Inspiration comes up again in “Vademecum,” another delightfully personal meditation in which she identifies poetry as a calling without regard to place or time, and tells us that stereotypes of the poet should be ignored.

To be a poet

the main thing is to be a poet

no matter if you wear

a moth-eaten overcoat

a beret

an earring

or tails

to know by heart

the best route to take

to the great beyond

and back

This poem is not about calling out poseurs and poetasters; it celebrates a universal vocation, “be it dust in love / you breathe / or Marilyn Monroe you invoke.”

Yet Castellon does not fail to do her Latin American duty. “Outside Times Ten and One Within” is a political poem of 11 sections, which in Hickin’s terse translation evokes Juan Gelman’s poems about Argentina.  In Part IX, Castellon tells us:

The poor come back

to die in traps

there’s hunger

and a closed horizon

there’s dust

bones

and a welter of bodies

in a common sky.

Those last lines recall Gabriel Garcia Marquez’s discussion of how many people have died because of political tyranny in Central and South America.  The sense of menace here is amorphous and not identified with any one war, coup, or despot, but in Part IV she writes:

field on field

Of lamentation

there’s Washington

Iraq

Somalia

Haiti

Yet the volume does not end with the sense of defeat that Carlos Fuentes once identified as a distinctly Latin American affliction.

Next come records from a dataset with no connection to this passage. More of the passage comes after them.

Relaxed structures: HfTaB4

In HfTaB4, every Ta atom was replaced by Ti, Zr or Mo. Each began in the structure of HfTaB4, and the atoms and the lattice relaxed within its symmetry.

HfTaB4 (Immm), relaxed in r2SCAN (our DFT code):
{"group": "Immm", "cell": {"a": 3.114, "b": 5.386, "c": 6.765}, "sites": [["B", "8l", 0, 0.3337, 0.2498], ["Hf", "2a", 0, 0, 0], ["Ta", "2c", 0, 0, 0.5]]}

HfTaB4 (Immm), relaxed in optB86b-vdW (VASP):
{"group": "Immm", "cell": {"a": 3.117, "b": 5.392, "c": 6.781}, "sites": [["B", "8l", 0, 0.3337, 0.2499], ["Hf", "2a", 0, 0, 0], ["Ta", "2c", 0, 0, 0.5]]}

HfTaB4 (Immm), relaxed in BEEF-vdW (VASP):
{"group": "Immm", "cell": {"a": 3.122, "b": 5.399, "c": 6.794}, "sites": [["B", "8l", 0, 0.3337, 0.2499], ["Hf", "2a", 0, 0, 0], ["Ta", "2c", 0, 0, 0.5]]}

HfTaB4 (Immm), relaxed in r2SCAN+D3(BJ)-ATM+SOC (our DFT code):
{"group": "Immm", "cell": {"a": 3.107, "b": 5.374, "c": 6.74}, "sites": [["B", "8l", 0, 0.3337, 0.2498], ["Hf", "2a", 0, 0, 0], ["Ta", "2c", 0, 0, 0.5]]}

HfTaB4 (Immm), relaxed in HSE06 (our DFT code):
{"group": "Immm", "cell": {"a": 3.114, "b": 5.383, "c": 6.748}, "sites": [["B", "8l", 0, 0.3337, 0.2498], ["Hf", "2a", 0, 0, 0], ["Ta", "2c", 0, 0, 0.5]]}

HfTaB4 (Immm), relaxed in rev-vdW-DF2 (CP2K):
{"group": "Immm", "cell": {"a": 3.112, "b": 5.384, "c": 6.765}, "sites": [["B", "8l", 0, 0.3337, 0.2498], ["Hf", "2a", 0, 0, 0], ["Ta", "2c", 0, 0, 0.5]]}

HfTiB4 (Immm), relaxed in r2SCAN (our DFT code):
{"group": "Immm", "cell": {"a": 3.085, "b": 5.339, "c": 6.741}, "sites": [["B", "8l", 0, 0.3335, 0.2482], ["Hf", "2a", 0, 0, 0], ["Ti", "2c", 0, 0, 0.5]]}

HfTiB4 (Immm), relaxed in PBEsol (our DFT code):
{"group": "Immm", "cell": {"a": 3.077, "b": 5.325, "c": 6.669}, "sites": [["B", "8l", 0, 0.3335, 0.248], ["Hf", "2a", 0, 0, 0], ["Ti", "2c", 0, 0, 0.5]]}

HfTiB4 (Immm), relaxed in optB86b-vdW (VASP):
{"group": "Immm", "cell": {"a": 3.087, "b": 5.342, "c": 6.737}, "sites": [["B", "8l", 0, 0.3335, 0.2481], ["Hf", "2a", 0, 0, 0], ["Ti", "2c", 0, 0, 0.5]]}

HfTiB4 (Immm), relaxed in BEEF-vdW (VASP):
{"group": "Immm", "cell": {"a": 3.091, "b": 5.348, "c": 6.751}, "sites": [["B", "8l", 0, 0.3335, 0.2481], ["Hf", "2a", 0, 0, 0], ["Ti", "2c", 0, 0, 0.5]]}

HfTiB4 (Immm), relaxed in r2SCAN+D3(BJ)-ATM+SOC (our DFT code):
{"group": "Immm", "cell": {"a": 3.078, "b": 5.326, "c": 6.714}, "sites": [["B", "8l", 0, 0.3335, 0.2482], ["Hf", "2a", 0, 0, 0], ["Ti", "2c", 0, 0, 0.5]]}

HfTiB4 (Immm), relaxed in HSE06 (our DFT code):
{"group": "Immm", "cell": {"a": 3.08, "b": 5.329, "c": 6.716}, "sites": [["B", "8l", 0, 0.3336, 0.248], ["Hf", "2a", 0, 0, 0], ["Ti", "2c", 0, 0, 0.5]]}

HfZrB4 (Immm), relaxed in r2SCAN (our DFT code):
{"group": "Immm", "cell": {"a": 3.151, "b": 5.46, "c": 7.032}, "sites": [["B", "8l", 0, 0.3333, 0.2506], ["Hf", "2a", 0, 0, 0], ["Zr", "2c", 0, 0, 0.5]]}

HfZrB4 (Immm), relaxed in PBEsol (our DFT code):
{"group": "Immm", "cell": {"a": 3.141, "b": 5.442, "c": 6.954}, "sites": [["B", "8l", 0, 0.3333, 0.2505], ["Hf", "2a", 0, 0, 0], ["Zr", "2c", 0, 0, 0.5]]}

HfZrB4 (Immm), relaxed in optB86b-vdW (VASP):
{"group": "Immm", "cell": {"a": 3.151, "b": 5.459, "c": 7.018}, "sites": [["B", "8l", 0, 0.3333, 0.2506], ["Hf", "2a", 0, 0, 0], ["Zr", "2c", 0, 0, 0.5]]}

HfZrB4 (Immm), relaxed in BEEF-vdW (VASP):
{"group": "Immm", "cell": {"a": 3.155, "b": 5.467, "c": 7.03}, "sites": [["B", "8l", 0, 0.3333, 0.2505], ["Hf", "2a", 0, 0, 0], ["Zr", "2c", 0, 0, 0.5]]}

HfZrB4 (Immm), relaxed in r2SCAN+D3(BJ)-ATM+SOC (our DFT code):
{"group": "Immm", "cell": {"a": 3.144, "b": 5.448, "c": 7.008}, "sites": [["B", "8l", 0, 0.3333, 0.2506], ["Hf", "2a", 0, 0, 0], ["Zr", "2c", 0, 0, 0.5]]}

HfZrB4 (Immm), relaxed in HSE06 (our DFT code):
{"group": "Immm", "cell": {"a": 3.147, "b": 5.451, "c": 7.002}, "sites": [["B", "8l", 0, 0.3334, 0.2504], ["Hf", "2a", 0, 0, 0], ["Zr", "2c", 0, 0, 0.5]]}

HfMoB4 (Immm), relaxed in PBEsol (our DFT code):
{"group": "Immm", "cell": {"a": 3.096, "b": 5.325, "c": 6.644}, "sites": [["B", "8l", 0, 0.334, 0.2503], ["Hf", "2a", 0, 0, 0], ["Mo", "2c", 0, 0, 0.5]]}

HfMoB4 (Immm), relaxed in optB86b-vdW (VASP):
{"group": "Immm", "cell": {"a": 3.105, "b": 5.335, "c": 6.729}, "sites": [["B", "8l", 0, 0.3341, 0.2504], ["Hf", "2a", 0, 0, 0], ["Mo", "2c", 0, 0, 0.5]]}

HfMoB4 (Immm), relaxed in BEEF-vdW (VASP):
{"group": "Immm", "cell": {"a": 3.109, "b": 5.342, "c": 6.749}, "sites": [["B", "8l", 0, 0.334, 0.2504], ["Hf", "2a", 0, 0, 0], ["Mo", "2c", 0, 0, 0.5]]}

HfMoB4 (Immm), relaxed in r2SCAN+D3(BJ)-ATM+SOC (our DFT code):
{"group": "Immm", "cell": {"a": 3.095, "b": 5.318, "c": 6.701}, "sites": [["B", "8l", 0, 0.3342, 0.2503], ["Hf", "2a", 0, 0, 0], ["Mo", "2c", 0, 0, 0.5]]}

HfMoB4 (Immm), relaxed in HSE06 (our DFT code):
{"group": "Immm", "cell": {"a": 3.096, "b": 5.314, "c": 6.704}, "sites": [["B", "8l", 0, 0.3343, 0.2501], ["Hf", "2a", 0, 0, 0], ["Mo", "2c", 0, 0, 0.5]]}

HfMoB4 (Immm), relaxed in rev-vdW-DF2 (CP2K):
{"group": "Immm", "cell": {"a": 3.102, "b": 5.329, "c": 6.722}, "sites": [["B", "8l", 0, 0.334, 0.2506], ["Hf", "2a", 0, 0, 0], ["Mo", "2c", 0, 0, 0.5]]}

HfZrB4 (Immm), held on the lattice of HfTaB4, relaxed in r2SCAN (our DFT code):
{"group": "Immm", "cell": {"a": 3.114, "b": 5.386, "c": 6.765}, "sites": [["B", "8l", 0, 0.3333, 0.2506], ["Hf", "2a", 0, 0, 0], ["Zr", "2c", 0, 0, 0.5]]}

HfZrB4 (Immm), held on the lattice of HfTaB4, relaxed in PBEsol (our DFT code):
{"group": "Immm", "cell": {"a": 3.108, "b": 5.378, "c": 6.705}, "sites": [["B", "8l", 0, 0.3333, 0.2506], ["Hf", "2a", 0, 0, 0], ["Zr", "2c", 0, 0, 0.5]]}

HfZrB4 (Immm), held on the lattice of HfTaB4, relaxed in optB86b-vdW (VASP):
{"group": "Immm", "cell": {"a": 3.117, "b": 5.392, "c": 6.781}, "sites": [["B", "8l", 0, 0.3333, 0.2506], ["Hf", "2a", 0, 0, 0], ["Zr", "2c", 0, 0, 0.5]]}

HfZrB4 (Immm), held on the lattice of HfTaB4, relaxed in BEEF-vdW (VASP):
{"group": "Immm", "cell": {"a": 3.122, "b": 5.399, "c": 6.794}, "sites": [["B", "8l", 0, 0.3333, 0.2506], ["Hf", "2a", 0, 0, 0], ["Zr", "2c", 0, 0, 0.5]]}

HfZrB4 (Immm), held on the lattice of HfTaB4, relaxed in r2SCAN+D3(BJ)-ATM+SOC (our DFT code):
{"group": "Immm", "cell": {"a": 3.107, "b": 5.374, "c": 6.74}, "sites": [["B", "8l", 0, "1/3", 0.2506], ["Hf", "2a", 0, 0, 0], ["Zr", "2c", 0, 0, 0.5]]}

HfZrB4 (Immm), held on the lattice of HfTaB4, relaxed in HSE06 (our DFT code):
{"group": "Immm", "cell": {"a": 3.114, "b": 5.383, "c": 6.748}, "sites": [["B", "8l", 0, 0.3334, 0.2504], ["Hf", "2a", 0, 0, 0], ["Zr", "2c", 0, 0, 0.5]]}

Relaxed structures: HfTi2SnS8

Hydrostatic pressure was applied to HfTi2SnS8. The atoms and the lattice relaxed at each pressure.

HfTi2SnS8 (P3m1), relaxed in HSE06+D3 (VASP):
{"group": "P3m1", "cell": {"a": 3.521, "c": 24.092}, "sites": [["Hf", "1c", "2/3", "1/3", 0.0594], ["S", "1a", 0, 0, 0.2522], ["S", "1a", 0, 0, 0.5104], ["S", "1a", 0, 0, 0.754], ["S", "1a", 0, 0, 0.9982], ["S", "1b", "1/3", "2/3", 0.1206], ["S", "1b", "1/3", "2/3", 0.6223], ["S", "1c", "2/3", "1/3", 0.3763], ["S", "1c", "2/3", "1/3", 0.8659], ["Sn", "1b", "1/3", "2/3", 0.3143], ["Ti", "1b", "1/3", "2/3", 0.81], ["Ti", "1c", "2/3", "1/3", 0.5664]]}

HfTi2SnS8 (P3m1), at 1 GPa, relaxed in HSE06+D3 (VASP):
{"group": "P3m1", "cell": {"a": 3.506, "c": 23.362}, "sites": [["Hf", "1c", "2/3", "1/3", 0.0594], ["S", "1a", 0, 0, 0.2505], ["S", "1a", 0, 0, 0.5085], ["S", "1a", 0, 0, 0.752], ["S", "1a", 0, 0, 0.9961], ["S", "1b", "1/3", "2/3", 0.1226], ["S", "1b", "1/3", "2/3", 0.624], ["S", "1c", "2/3", "1/3", 0.3786], ["S", "1c", "2/3", "1/3", 0.8675], ["Sn", "1b", "1/3", "2/3", 0.3146], ["Ti", "1b", "1/3", "2/3", 0.8098], ["Ti", "1c", "2/3", "1/3", 0.5663]]}

HfTi2SnS8 (P3m1), at 1 GPa, relaxed in rVV10 (our DFT code):
{"group": "P3m1", "cell": {"a": 3.568, "c": 23.004}, "sites": [["Hf", "1c", "2/3", "1/3", 0.0589], ["S", "1a", 0, 0, 0.2478], ["S", "1a", 0, 0, 0.5074], ["S", "1a", 0, 0, 0.7502], ["S", "1a", 0, 0, 0.9939], ["S", "1b", "1/3", "2/3", 0.1238], ["S", "1b", "1/3", "2/3", 0.626], ["S", "1c", "2/3", "1/3", 0.3818], ["S", "1c", "2/3", "1/3", 0.8688], ["Sn", "1b", "1/3", "2/3", 0.3148], ["Ti", "1b", "1/3", "2/3", 0.8097], ["Ti", "1c", "2/3", "1/3", 0.5669]]}

HfTi2SnS8 (P3m1), at 1 GPa, relaxed in r2SCAN+D3(BJ) (our DFT code):
{"group": "P3m1", "cell": {"a": 3.522, "c": 23.009}, "sites": [["Hf", "1c", "2/3", "1/3", 0.059], ["S", "1a", 0, 0, 0.2493], ["S", "1a", 0, 0, 0.5081], ["S", "1a", 0, 0, 0.7507], ["S", "1a", 0, 0, 0.9946], ["S", "1b", "1/3", "2/3", 0.1231], ["S", "1b", "1/3", "2/3", 0.6256], ["S", "1c", "2/3", "1/3", 0.3801], ["S", "1c", "2/3", "1/3", 0.8682], ["Sn", "1b", "1/3", "2/3", 0.3148], ["Ti", "1b", "1/3", "2/3", 0.8096], ["Ti", "1c", "2/3", "1/3", 0.567]]}

HfTi2SnS8 (P3m1), at 2 GPa, relaxed in HSE06+D3 (VASP):
{"group": "P3m1", "cell": {"a": 3.492, "c": 22.9}, "sites": [["Hf", "1c", "2/3", "1/3", 0.0594], ["S", "1a", 0, 0, 0.2492], ["S", "1a", 0, 0, 0.5072], ["S", "1a", 0, 0, 0.7508], ["S", "1a", 0, 0, 0.9948], ["S", "1b", "1/3", "2/3", 0.124], ["S", "1b", "1/3", "2/3", 0.6252], ["S", "1c", "2/3", "1/3", 0.38], ["S", "1c", "2/3", "1/3", 0.8687], ["Sn", "1b", "1/3", "2/3", 0.3146], ["Ti", "1b", "1/3", "2/3", 0.8098], ["Ti", "1c", "2/3", "1/3", 0.5663]]}

HfTi2SnS8 (P3m1), at 2 GPa, relaxed in rVV10 (our DFT code):
{"group": "P3m1", "cell": {"a": 3.554, "c": 22.69}, "sites": [["Hf", "1c", "2/3", "1/3", 0.059], ["S", "1a", 0, 0, 0.2469], ["S", "1a", 0, 0, 0.5065], ["S", "1a", 0, 0, 0.7493], ["S", "1a", 0, 0, 0.9929], ["S", "1b", "1/3", "2/3", 0.1248], ["S", "1b", "1/3", "2/3", 0.6268], ["S", "1c", "2/3", "1/3", 0.3828], ["S", "1c", "2/3", "1/3", 0.8696], ["Sn", "1b", "1/3", "2/3", 0.3149], ["Ti", "1b", "1/3", "2/3", 0.8097], ["Ti", "1c", "2/3", "1/3", 0.5668]]}

HfTi2SnS8 (P3m1), at 2 GPa, relaxed in r2SCAN+D3(BJ) (our DFT code):
{"group": "P3m1", "cell": {"a": 3.509, "c": 22.669}, "sites": [["Hf", "1c", "2/3", "1/3", 0.059], ["S", "1a", 0, 0, 0.2483], ["S", "1a", 0, 0, 0.507], ["S", "1a", 0, 0, 0.7498], ["S", "1a", 0, 0, 0.9936], ["S", "1b", "1/3", "2/3", 0.1243], ["S", "1b", "1/3", "2/3", 0.6264], ["S", "1c", "2/3", "1/3", 0.3812], ["S", "1c", "2/3", "1/3", 0.8691], ["Sn", "1b", "1/3", "2/3", 0.3148], ["Ti", "1b", "1/3", "2/3", 0.8096], ["Ti", "1c", "2/3", "1/3", 0.5669]]}

HfTi2SnS8 (P3m1), at 3 GPa, relaxed in HSE06+D3 (VASP):
{"group": "P3m1", "cell": {"a": 3.479, "c": 22.561}, "sites": [["Hf", "1c", "2/3", "1/3", 0.0595], ["S", "1a", 0, 0, 0.2481], ["S", "1a", 0, 0, 0.5063], ["S", "1a", 0, 0, 0.7497], ["S", "1a", 0, 0, 0.9938], ["S", "1b", "1/3", "2/3", 0.1251], ["S", "1b", "1/3", "2/3", 0.6262], ["S", "1c", "2/3", "1/3", 0.381], ["S", "1c", "2/3", "1/3", 0.8695], ["Sn", "1b", "1/3", "2/3", 0.3146], ["Ti", "1b", "1/3", "2/3", 0.8097], ["Ti", "1c", "2/3", "1/3", 0.5664]]}

HfTi2SnS8 (P3m1), at 3 GPa, relaxed in rVV10 (our DFT code):
{"group": "P3m1", "cell": {"a": 3.54, "c": 22.442}, "sites": [["Hf", "1c", "2/3", "1/3", 0.059], ["S", "1a", 0, 0, 0.2462], ["S", "1a", 0, 0, 0.5057], ["S", "1a", 0, 0, 0.7485], ["S", "1a", 0, 0, 0.9921], ["S", "1b", "1/3", "2/3", 0.1256], ["S", "1b", "1/3", "2/3", 0.6275], ["S", "1c", "2/3", "1/3", 0.3836], ["S", "1c", "2/3", "1/3", 0.8703], ["Sn", "1b", "1/3", "2/3", 0.315], ["Ti", "1b", "1/3", "2/3", 0.8096], ["Ti", "1c", "2/3", "1/3", 0.5668]]}

HfTi2SnS8 (P3m1), at 3 GPa, relaxed in r2SCAN+D3(BJ) (our DFT code):
{"group": "P3m1", "cell": {"a": 3.496, "c": 22.401}, "sites": [["Hf", "1c", "2/3", "1/3", 0.0591], ["S", "1a", 0, 0, 0.2476], ["S", "1a", 0, 0, 0.5062], ["S", "1a", 0, 0, 0.749], ["S", "1a", 0, 0, 0.9928], ["S", "1b", "1/3", "2/3", 0.1252], ["S", "1b", "1/3", "2/3", 0.6271], ["S", "1c", "2/3", "1/3", 0.382], ["S", "1c", "2/3", "1/3", 0.8698], ["Sn", "1b", "1/3", "2/3", 0.3149], ["Ti", "1b", "1/3", "2/3", 0.8096], ["Ti", "1c", "2/3", "1/3", 0.5668]]}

In “Anonymous Tree,” her nature poet’s heart leaps up as she observes a tree which “beckons lovingly” and is “utterly green / and lush with mysteries.”  In “Sometimes However Earth Is Affectionate,” she seems to be writing about some imagined setting where the earth is fecund, friendly, and evocative of joy. There is no repression or imminent violent death in sight.

Appropriately, she concludes with a poem called “Birth.”  What’s being born is a poem whose “cactus body” she tells us, “stores water, for days of thirst.”  Castellon’s poems, thanks to Hickin, have been a source of sustenance for this reviewer, who hopes to keep drinking, and to hear from both of them again soon.